This is a Django project that includes:
- a web crawling utility using a Spider class. It allows you to crawl web pages, extract information, and store results in the database.
- The project also provides a Django management command to initiate the crawling process.
- there is also Django templates UI to allow search in the scraping data.
- Python 3.x
- Django
- BeautifulSoup
- Requests
-
Clone SouqScraper repository and move to search_engine_spider Django project.
-
Install the project dependencies:
pip install -r requirements.txt
-
Rename .env_template file into .env and change database settings to yours.
I recommend you to use PostgreSQL because it supports "Concurrent Access" and you can crawl links and store their data in parallel. you can use SQLite if you want, but then you must crawl links one by one.
-
Run database migrations:
python manage.py migrate
The Spider
class in the scraping_results/spiders/general_spider.py
module allows you to crawl web pages and extract information. It uses the requests
library for making HTTP requests and BeautifulSoup
for parsing the page content. The extracted information is stored in the ScrapingResult
model.
The project includes a Django management command named crawl
. This command allows you to initiate the crawling process with specified parameters.
To use the command, run:
python manage.py crawl <url> <depth> [--parallel]
<url>
: The URL from which to start crawling.<depth>
: The depth of crawling (how many levels of links to follow).--parallel
: Optional flag to enable parallel crawling.

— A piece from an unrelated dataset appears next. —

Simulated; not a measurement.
{"formula": "PrScO3", "space_group": "Pnma", "property": "relaxed structure and ground state", "method": {"name": "r²SCAN+rVV10", "program": "our DFT code", "in_general": "The crystal is relaxed with density functional theory in our DFT code, a plane-wave PAW code, using r²SCAN+rVV10, with spin. That is r²SCAN, a meta-GGA functional, with the nonlocal rVV10 term for dispersion forces. DFT starts from a learned potential's guess (PET-MAD or PET-OMat) where that lies near the starting structure, and from the starting structure too where the guess goes far. A few collinear magnetic orders are tried wherever a moment survives, and the relaxation keeps the starting symmetry unless such an order lowers it. All this is at 0 K, for perfectly ordered crystals, without zero-point energy, spin–orbit coupling or a Hubbard U.", "caveats": ["Holding 4f in the core leaves false steps in formation energy. Beyond La's own error against measurement, our sesquioxides in plain r²SCAN are bound too weakly by 0.4 eV for each Pr, 0.25 for Nd and 0.1 for Sm, and too strongly by up to 0.1 for Tb to Er and 0.2 for Tm.", "The steps are smaller in alloys. The energy above competing phases mostly cancels these steps. A frozen 4f shell overstates the lanthanides' contraction. In our r²SCAN tests against measured cells, insulators' volumes were typically 2% too large with Pr or Nd and 1 to 2% too small with Dy to Tm, against 0.5% too large with Y, La or Lu.", "Our PAW files hold the 4f electrons of Pr in the core, as those of a trivalent ion, so its 4f moments and levels are left out unless a method treats that shell by name."]}, "notes": ["Pr is calculated as trivalent, with its 4f electrons held in the core, so their moment and levels are left out. Its PAW file is pslibrary's, regenerated by Quantum ESPRESSO 7.5's atomic code with an added f projector that was set by agreement with VASP.", "Holding 4f in the core leaves false steps in formation energy. Beyond La's own error against measurement, our sesquioxides in plain r²SCAN are bound too weakly by 0.4 eV for each Pr, 0.25 for Nd and 0.1 for Sm, and too strongly by up to 0.1 for Tb to Er and 0.2 for Tm. Gd's and Lu's, with 4f in the valence, are 0.15 and 0.2 too weak on that scale. The steps are smaller in alloys. The energy above competing phases mostly cancels these steps. A frozen 4f shell overstates the lanthanides' contraction. In our r²SCAN tests against measured cells, insulators' volumes were typically 2% too large with Pr or Nd and 1 to 2% too small with Dy to Tm, against 0.5% too large with Y, La or Lu."], "structure": {"cell": {"a": 5.795, "b": 8.029, "c": 5.605}, "sites": [["Pr", "4c", 0.0533, 0.25, 0.4859], ["Sc", "4a", 0, 0, 0], ["O", "4c", 0.4646, 0.25, 0.6024], ["O", "8d", 0.2023, 0.5544, 0.7014]], "relaxed_in": "r²SCAN+rVV10", "starting_structure": "a measured one from the Crystallography Open Database", "before_relaxation": {"space_group": "Pnma", "cell": {"a": 5.78, "b": 8.025, "c": 5.608}, "sites": [["Pr", "4c", 0.0507, 0.25, 0.4879], ["Sc", "4a", 0, 0, 0], ["O", "4c", 0.4605, 0.25, 0.6052], ["O", "8d", 0.1992, 0.5555, 0.6977]]}}, "values": {"volume_Å3_per_atom": 13.04, "density_g_per_cm3": 5.96, "formation_energy_eV_per_atom": -3.832, "band_gap_eV": 4.89, "least_direct_gap_eV": 4.89, "magnetic_order_without_4f_moments": "none"}, "measured": ["Measured at 298 K: a = 5.780 Å, b = 8.025 Å and c = 5.608 Å (Gesing et al., Zeitschrift für Kristallographie - New Crystal Structures 224, 365, 2009; COD 8103032). The relaxed volume is 0.3% larger. In the measured cell, the relaxed fractional coordinates put every atom within 0.03 Å of its measured place."], "notes_on_the_results": {"notes": ["Relaxed PrScO₃: space group Pnma, 20 atoms in the primitive cell, 13.04 Å³ per atom, 5.96 g/cm³", "Neighbours: Pr has 8 O at 2.36 to 2.86 Å [1 more O at 3.34 Å]. Sc has 6 O (2 at 2.09, 2 at 2.10 and 2 at 2.11 Å) [ScO₆ octahedron]. O1 has 2 Sc at 2.10 Å (146° apart) and 2 Pr at 2.36 and 2.47 Å. O2 has 2 Sc at 2.09 and 2.11 Å (148° apart) and 3 Pr (1 at 2.40, 1 at 2.65 and 1 at 2.86 Å). The shortest Pr–Sc distance is 3.28 Å and Pr–Pr 3.92 Å.", "Formation energy: −3.832 eV per atom, from double hcp Pr (space group P6_3/mmc), hcp Sc (space group P6_3/mmc, ferromagnetic in r²SCAN+rVV10, unlike the real metal; the moments lower it by about 40 meV per atom) and O₂ molecules.", "Magnetism: no moments survive from a start with parallel spins. Pr's 4f moment is left out, since its 4f electrons are held in the core.", "Band gap (r²SCAN+rVV10): 4.89 eV, direct, at Γ."]}, "run_times": {"this_calculation": ["Our DFT code, r²SCAN+rVV10 single point (20 atoms, 36 k-points, spin-polarised): 22 s on 4 vCPUs (Intel Xeon).", "Our DFT code, r²SCAN+rVV10 single point (20 atoms, 150 k-points): 6 s on 16 vCPUs (AMD EPYC).", "Our DFT code, r²SCAN+rVV10 relaxation (20 atoms, 36 k-points, 5 steps): 6 s on 16 vCPUs (AMD EPYC).", "Our DFT code, r²SCAN+rVV10 single point with band energies (20 atoms, 36 k-points, bands at 72 k-points): 10 s on 16 vCPUs (AMD EPYC).", "Our DFT code, r²SCAN+rVV10 single point with band energies, 2 runs (20 atoms, 36 k-points): 15 s (bands at 14 k-points) and 15 s (bands at 10 k-points) on 4 vCPUs (Intel Xeon).", "Together these used 9.3 vCPU-minutes."]}}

parallel crawling can't be used with SQLite database.
Example:
python manage.py crawl http://example.com 2 --parallel
This will start crawling the specified URL with a depth of 2, and if --parallel
is provided, it will use parallel crawling.
The project includes a simple web interface where users can enter a search query and see search results. The search results are fetched from the ScrapingResult
model and displayed with pagination.
To access the search page, run the development server:
python manage.py runserver
Then visit http://localhost:8000
in your web browser.